Fitch: GSE Risk Transfer Deals Fill Void for US Mortgage Paper
NEW YORK--(BUSINESS WIRE)--Tight pricing on mortgage risk transfer securities issued by Fannie Mae and Freddie Mac indicates a growing appetite for this relatively new and unique form of mortgage risk, says Fitch Ratings. The securities are among the few alternatives available for residential mortgage-backed investing apart from fully agency backed deals.
The risk sharing deals - called Structured Agency Credit Risk (STACR) Debt Notes (issued by Freddie Mac) and Connecticut Avenue Securities (issued by Fannie Mae) - span a total of seven deals referencing over $150 billion of mortgage risk thus far, with deal volume expected to grow.

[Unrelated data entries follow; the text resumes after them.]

Calculated properties

- TiCu$_2$ in P6/mmm, Mg$_\text{Ti}$, on 1 of 9 sublattice sites: PET-OMAD-S (machine-learned potential) substitution energy 1.07 eV
- Co5Ag3 in Imm2: GGA-PBEsol bulk modulus 174 GPa
- Ni$_2$CuIn$_2$ in P3m1, (11$\bar{2}$0) surface, film 6.3 angstroms in thickness: SevenNet-0 (machine-learned potential) surface energy 0.92 J/m²
- HfPdAu$_2$ in Pmmn, neutral V$_\text{Au}$, 32-atom simulation cell: r2SCAN meta-GGA density of states within about 0.4 eV of the Fermi level 0.412 states/eV per atom
- Y$_2$CN$_2$O$_2$ in P6$_3$/mmc, Si$_\text{C}$, on 1 of 6 sublattice sites: r2SCAN+rVV10 computed widest gap near the Fermi level 2.372 eV, computed gap between filled and empty levels 2.372 eV
- Mg$_6$In$_2$Ga in P$\bar{6}$2m, Cd$_\text{In}$, on 1 of 6 sublattice sites: r2SCAN meta-GGA lattice constant a 8.008 Å, lattice constant c 3.502 Å, mean distance from the doped site to its 11 nearest neighbours 3.091 Å, change in volume per atom -0.279 %
- Sc3Ru2NiSn3 in P-62m, (10-10) surface, 19.2 Å film: HSE06 hybrid DFT density of states within about 0.2 eV of the Fermi level 0.595 states/eV per atom
- Sr$_2$VInAl$_2$S$_8$ in P$\bar{4}$2m: HISS bulk modulus 38 GPa
- Co3PtNi2, (001) film, about 10 Å thick: GGA-PBEsol net magnetic moment 1.20 μB per atom
- scheelite LuVO$_4$, Sb$_\text{V}$, on 1 of 4 sublattice sites: SG4 computed widest gap near the Fermi level 2.659 eV, computed gap between filled and empty levels 2.659 eV [experiment: undoped LuVO4 (I41/amd): band gap 3.87 eV (luminescence excitation spectra)]
- ScRh$_6$As$_4$ in P$\bar{6}$m2, Sb$_\text{As}$ (9-fold site), on 1 of 12 sublattice sites: r2SCAN+rVV10 density of states within about 0.4 eV of the Fermi level 0.506 states/eV per atom
- MnS$_6$F$_2$ in C2/m, two-dimensional crystal, 2-layer: HSE06+D3 (remark: not the ground state) cleavage energy 0.28 J/m²
- ScAl$_3$Te$_6$ in R3: GGA-PBEsol shear modulus (Hill average) 21.17 GPa, Young's modulus (Hill average) 54.13 GPa, energy of mixing from Sc2Te3 and Al2Te3 in the R-3 structure 28.71 meV/atom, Poisson's ratio (Hill average) 0.278, longitudinal speed of sound in a polycrystal 3.544 km/s, transverse speed of sound in a polycrystal 1.964 km/s
- Y$_2$IrGa$_3$ in P6$_3$/mmc, (10$\bar{1}$0) surface, film 4.7 angstroms in thickness: MACE-MPA-0 (machine-learned potential) surface energy 1.03 J/m²
- Ti$_6$PtSn$_2$ in P$\bar{6}$2m, neutral V$_\text{Sn}$, 27-atom simulation cell: r2SCAN meta-GGA density of states within about 0.4 eV of the Fermi level 1.094 states/eV per atom
- Zr$_2$VN$_2$ in C2/m, (110) surface, film 4.1 angstroms in thickness: PET-MAD-S 1.6 (machine-learned potential) surface energy 2.55 J/m²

Trading spreads in the secondary market have tightened considerably since the initial transactions were issued in mid-2013. We don't believe this has been driven by any perceived inference of federal government support if losses arose. These deals' lack of explicit government guarantee, coupled with the clear and strategically important intent of the Federal Housing Finance Agency (FHFA) to shrink the mortgage market's dependence on government guarantees, makes any support of these deals unrealistic.
We detect a mix of supply-demand and other drivers behind the tighter trading levels. Existing risk sharing deals have been issued with floating rate coupons, which reduces investor duration risk. The spreads over LIBOR have been fairly attractive, but have lowered in more recent transactions as liquidity has improved. Pricing on the M1 class of the first STACR deal (issued in July 2013) was issued near par of 100, (with a coupon of LIBOR+340 bps), but had bid up to 105.46 as of trade dates reported through TRACE at the end of May.
Furthermore, the FHFA outlined in its most recent strategic plan a goal of tripling each GSE's risk sharing volumes over 2013 levels. Based on recent issuance, we expect GSEs will easily meet these goals. Thus, expectations that the GSEs will supply a steady stream of deals will continue to bolster liquidity in the secondary market, which also helps explain the price tightening.
The level of transparency associated with the transactions (including TRACE reporting) and underlying reference pools adds to the market's growing comfort level.
Mortgage risk transfer securities bear several unique characteristics compared to traditional RMBS. One key difference is that these deals are structured as synthetic credit transfers, but are technically unsecured obligations of the GSEs and are consolidated on their balance sheets. This structure, which is largely driven by certain Commodities Futures Trading Commission rules, is less preferable than the more conventional credit-linked note structure, in Fitch's view. Under the terms of the notes, a small amount of loss would be incurred by the GSE first, then the investors would fully absorb principal losses based on a predefined 'loss severity schedule'. Above the scheduled losses, the GSEs would absorb the remaining risk.
Private label RMBS issuance has shown some signs of life in 2014, but volumes remain a fraction of pre-crisis levels. Five deals had been issued through last week, totaling $1.6 billion of par. Well under 1% of overall mortgage origination volume is currently being securitized in non-agency backed deals.